The registry of European women working in cybersecurity is due to go live this summer and was created to identify and build the community of women professionals in the field of cybersecurity. The aim of this Registry is to encourage women professionals to come forward, become more active in the field and raise their own visibility as well as promote the Women4Cyber initiatives.
Women are under-represented at all levels in the digital sector in Europe. Although the digital sector is rapidly growing, creating hundreds of thousands of new jobs every year, the share of women in this sector is decreasing. Despite an increasing demand for ICT related skills and the soaring unemployment – the EU is projected to suffer from a shortage of digital skills by 2020.
Fewer women are interested in participating in the digital sector, be it higher education, jobs or entrepreneurship. The Commission's study Women in the digital age (2018) confirms this trend with only 24 out of every 1000 female tertiary graduates having an ICT related subject - of which only six go on to work in the digital sector. The study's findings show a decrease in this number when compared to 2011. The study also found that if more women were to enter the digital jobs market, it could create an annual EUR 16 billion GDP boost for the European economy.

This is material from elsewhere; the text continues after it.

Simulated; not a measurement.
{"formula": "GaTiTaO6", "space_group": "P4_2nm", "property": "electric field gradients and quadrupole couplings", "method": {"name": "r²SCAN", "program": "dft", "known_error": "In our tests on 74 crystals, 83 quadrupole couplings of various elements lay typically 10% from the measured ones, and within 25% four times in five, though small ones can be far off."}, "notes": ["The gradients are for atoms at rest. Vzz is the tensor's principal value of largest size. A coupling is the size of eQVzz/h, for the isotope's tabulated quadrupole moment Q (Stone, IAEA, INDC(NDS)-0833, 2021). A site's number counts its element's sites in the structure's order.", "Spin–orbit coupling is left out, which can move the gradients at and beside Ta. In our tests it moved some heavy elements' by next to nothing, and Bi's in Bi₂Se₃ by over half.", "The remaining notes are on the crystal's structure and ground state.", "The gap in r²SCAN is typically 20 to 30% too narrow, by our tests."], "caution": "Some of these results are doubtful; see the notes after them.", "values": {"sites": {"Ga": {"Vzz_1e21_V_per_m2": -1.43, "asymmetry": 0.56, "Vzz_axis": "along c", "isotope": "69Ga", "quadrupole_coupling_size_MHz": 5.92, "highest_NQR_line_MHz": 3.11}, "Ti": {"Vzz_1e21_V_per_m2": 1.79, "asymmetry": 0.61, "isotope": "49Ti", "quadrupole_coupling_size_MHz": 10.7, "highest_NQR_line_MHz": 2.2}, "Ta": {"Vzz_1e21_V_per_m2": -13.7, "asymmetry": 0.94, "isotope": "181Ta", "quadrupole_coupling_size_MHz": 1048, "highest_NQR_line_MHz": 203}, "O1": {"Vzz_1e21_V_per_m2": -3.99, "asymmetry": 0.75, "isotope": "17O", "quadrupole_coupling_size_MHz": 2.47, "highest_NQR_line_MHz": 0.681}, "O2": {"Vzz_1e21_V_per_m2": 4.79, "asymmetry": 0.69, "isotope": "17O", "quadrupole_coupling_size_MHz": 2.97, "highest_NQR_line_MHz": 0.827}, "O3": {"Vzz_1e21_V_per_m2": 4.12, "asymmetry": 0.95, "isotope": "17O", "quadrupole_coupling_size_MHz": 2.55, "highest_NQR_line_MHz": 0.681}}}, "structure": {"cell": {"a": 4.624, "c": 8.992}, "sites": [["Ga", "2a", 0, 0, 0], ["Ti", "2a", 0, 0, 0.332], ["Ta", "2a", 0, 0, 0.666], ["O", "4c", 0.1953, 0.1953, 0.1673], ["O", "4c", 0.1955, 0.1955, 0.4982], ["O", "4c", 0.199, 0.199, 0.8321]], "relaxed_in": "r²SCAN", "starting_structure": "a calculated one from the Materials Project"}, "ground_state": {"method": "r²SCAN", "program": "dft", "energy_above_hull_meV_per_atom": 24, "magnetic_order": "none"}, "notes_on_the_results": {"notes": ["By Löwdin's projections, Ga's p orbital along the axis of Vzz holds 0.45 electrons, and the two across it 0.43 each on average. These counts move charge from anions to cations, so they compare only between sites with like neighbours, and to about 0.03 electron. In our tests an imbalance of under 0.2 electron followed the gradient poorly.", "Where the asymmetry is near 1, Vzz's sign and axis say little."]}, "run_times": {"this_property": ["r²SCAN single point with electric field gradients (18 atoms, 192 k-points): 21 s on 4 vCPUs (AMD EPYC).", "r²SCAN single point (18 atoms, 192 k-points): 30 s on 4 vCPUs (AMD EPYC).", "Together these used 3.4 vCPU-minutes."]}}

In view of the findings from the study, the Commission outlined a strategy to increase women's participation in the digital sector. Commissioner for Digital Economy and Society Mariya Gabriel has outlined a number of Commission actions to increase women's participation in the overall digital sector and also kicked off the Women4Cyber initiative, which was launched by the European Cyber Security Organisation (ECSO). It aims to increase the involvement of women in the development and promotion of European cybersecurity.
CYBERWISER.eu is analysing the cyber training across the EU, including initiatives and incentives to get more women involved. This article marks the starting point for this analysis with a view to producing a set of guidelines to fill major gaps in the field.